Provided text =
[Start of Attachment]
23

Is there a way to determine the 'uptime' of a process in Windows. Disappointed to find that it is not one of the attributes available when using the Task Manager.

20

You can see this with Process Explorer. In the taskbar menu select View and check Show Process Tree and the Show Lower Pane options. Right click on any column and Select Columns, now click on the Process Performance tab and check the Start Time box.

  • 1
    Hey TiZon. This looks a really useful tool. Thanks – nick May 12 '11 at 10:12
  • Or you can right click, Properties and on Threads tab, there is start time. – Betlista Aug 11 '17 at 8:49
  • In the link, Download section, "Run now from Sysinternals Live", when running, the process tree is not clickable in the view. I have windows 7 enterprise, so maybe it is blocked by my firewall. – user3123159 Jan 17 '18 at 13:37
  • @Betlista, there is no threads tab in Properties – user3123159 Jan 17 '18 at 13:37
  • This answer is outdated. For Process Explorer v16.26, right click the process -> Properties -> Threads tab -> start time is listed below. No need to check Show Process Tree or Show Lower Pane. The Performance tab does not list start time any more. The lower pane isn't used to find the start time. – BurnsBA Jul 22 at 13:14
23

This can be done using Powershell.

Run it as admin and then execute

Get-Process | select name, starttime

You will get a list of all running processes and their start times

Referenced from: http://blogs.technet.com/b/heyscriptingguy/archive/2012/11/18/powertip-use-powershell-to-easily-see-process-start-time.aspx

  • I see values for most of the services but the one I want (w3wp) doesn't have a start time listed. – sirdank Jun 28 at 15:26
4

If you're on a server where you cannot install any external tool, you still can :

  1. Open the task manager
  2. Click on the process tab
  3. Locate your process
  4. Right click on it
  5. Select the Properties option

You can see a "creation date" right there, which should be the creation date of your process. With a simple substraction you can deduce the uptime.
[End of Attachment]
According to the text on finding process uptime in Windows, which PowerShell command lists the running processes with their start times? Please give only the command.

Supplied data =
[Start of Attachment]
Computed values

Formula, Case, Functional, Remark, Result
the reaction HCOOH* → CHOH* + O* on Mo(110) precovered with 5.3 Br per nm², 1.12 nm² cell, harmonic transition-state theory on r²SCAN+rVV10//rev-vdW-DF2, "the same calculation in rev-vdW-DF2 missed its lab check on clean surfaces' barriers; the layer rearranges into a higher form than its reference, and a lower one may exist; the barrier may be too high, as the path starts above the reactants' lowest state", log10 k_f(200 °C) in s⁻¹ 8.8; log10 k_f(300 °C) in s⁻¹ 9.6; log10 k_f(400 °C) in s⁻¹ 10.1
unsupported (112) nanosheet comprising 8 cationic layers of t-ZrO2 (P42/nmc), "1 adsorbed NH3 per face per 37 Å² surface unit cell, indices based on a 3.6 × 3.6 × 5.2 Å unit cell", PBEsol on r²SCAN+rVV10 geometries, not checked against measurements; it may have no barrier to the lower form; sensitive to the arrangement of H; only metastable, magnitude of the vacuum-level step across the film 0.14 eV
"amorphous MoO3 with 4.1 OH per nm² (a model of molybdenum's native oxide), carrying the product of O-H* + MoO2Cl2 → O-MoO2Cl* + HCl", "reaction MoO2Cl* + H2 → (MoO2Cl·H2)* (with its H-H bond parted), supercell area of 1.46 nm²", r²SCAN+rVV10, one patch of a glass that a learned potential made; the path was followed in a higher electronic state; the precursor's own reaction is doubtful, length of the new H-O bond in the product (shorter of two) 0.97 Å; length of the new H-O bond in the product (longer of two) 0.98 Å
substitutional B on one Al site 5.3 Å below the Al-terminated Al3Ta(110) surface, -, r²SCAN+rVV10 on rescaled rev-vdW-DF2 geometries, the same calculation in rev-vdW-DF2 missed its lab check on pure metals, "energy change on replacing one aluminum atom with boron drawn from gaseous BH3 less 3/2 H2, the removed atom going to solid aluminum 1.35 eV"
a 2-atom Mn cluster on bare GaN(10-10), "lowest form found, unreacted with the surface", rev-vdW-DF2, the same calculation in r2SCAN+rVV10 missed its lab check, "energy released per atom when isolated adatoms aggregate into the cluster (positive if exothermic) 0.19 eV; energy required to detach a single atom from the cluster onto the bare surface as an isolated adatom 0.38 eV; per-atom atomisation energy of the adsorbed cluster into gas-phase atoms, leaving the clean slab 2.52 eV"
vacancy on an O site in a stack of m-HfO2(010) with Pt(111) electrodes on both sides, "interface 1, m-HfO2 side, 4.1 Å from the electrode's surface plane, site bonded to 3 Hf, 9.4×10¹³ /cm²", LAK, one site in one model; the defect moves or rebonds away from this site; includes another atom's leaving its site; run without spin; not checked against measurements, "formation energy at the metal gate Fermi level, chemical potential from O2 molecules 2.53 eV; energy change on transferring O from this site to an interstitial site within the gate metal (negative if favorable) 3.80 eV; energy to move O from this site to the nearer interface (negative if favorable) 0.25 eV"
gas-phase ClF4 fragmenting into ClF3 and atomic fluorine, -, r²SCAN-D4//ωB97X-D3(BJ), not checked against measurements, bond dissociation energy at 0 K 1.15 eV
wurtzite BeO containing 8.33 at.% zinc relative to total cations, "fully relaxed Be44Zn4O48 supercell, one special quasi-random structure", LDA, not checked against measurements, "static dielectric constant in the c-plane, strain-clamped 6.95; ε_33^S (static) 7.72; ε_xx^∞ (x ⊥ c) 3.20; out-of-plane optical dielectric constant (parallel to c) 3.27"
near-interface W_In after H addition in a stack of amorphous Al2O3 on (001)-oriented bixbyite In2O3, 3.7 Å past interface 1 into the bixbyite In2O3, HSE06, one site in one model; the passivant doesn't stay bonded at the defect, "spin-only total magnetic moment of the supercell, charge state +2 2 Bohr magnetons; largest Hirshfeld atomic magnetic moment, on W, in charge state +2 1.54 Bohr magnetons"
"TiN (100), bare", "reaction Mo(MeCp)(CO)2(NO) → O* + C8H7MoNO2* (Mo(MeCp)(CO)2(NO) = dicarbonyl(methylcyclopentadienyl)(nitrosyl)molybdenum) at a full inhibitor layer of butanethiol (bound by BuSH → C4H9S* + ½ H2; 5.6 per nm²), at a gas pressure of 10 Pa, in a 1.78 nm² simulation cell", transition-state theory on optB88-vdW//r²SCAN+rVV10, "not checked against measurements; a structure isn't fully relaxed; from a constrained structure, not a true saddle; the final products' energy is unknown; the inhibitors move aside, over an unknown barrier; the reference layer relaxed to a lower form; the top may be a constrained point on the way into the layer; with estimated vibrations", "log10(net TOF / s⁻¹) at 150 °C, without competing reactions -69.0; log10(net TOF / s⁻¹) at 250 °C, without competing reactions -56.5; log10(net TOF / s⁻¹) at 350 °C, without competing reactions -48.0"
"aqueous conversion of [Ca(HPO4)(H2O)7] (dodecahedral, singlet, ligand bound by 1 phosphoryl O, protonated at phosphoryl O) to [Ca(HPO4)(H2O)5] (octahedral, singlet, ligand bound by 1 phosphoryl O, protonated at phosphoryl O)", "balanced by liquid water; ligand, in any protonation state: phosphate", PBE0-D3(BJ)/SMD//B3LYP-D4 with no outer waters, not checked against measurements, standard free energy change ΔG° at 25 °C -10.2 kJ/mol
NiAl(110) with 6.5 Cl per nm² on its terrace, "etch step *NiCl + *Cl → NiCl2(g) (the Ni is an adatom, and takes Cl from the terrace), 0.92 nm² cell", r²SCAN+rVV10, -, "nickel-chlorine distance in the transition-state geometry, for the bond that forms 2.70 Å; Al-Cl interatomic distance at the saddle point, shorter of two bonds the reaction breaks 2.29 Å; Al-Cl distance at the transition state, a bond that the reaction breaks, longer of two 2.93 Å; Ni-Cl separation at the saddle point (bond broken in the reaction) 3.06 Å; lower bound on the imaginary frequency of the transition state 84 cm⁻¹"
[End of Attachment]
Solved problem = Get-Process | select name, starttime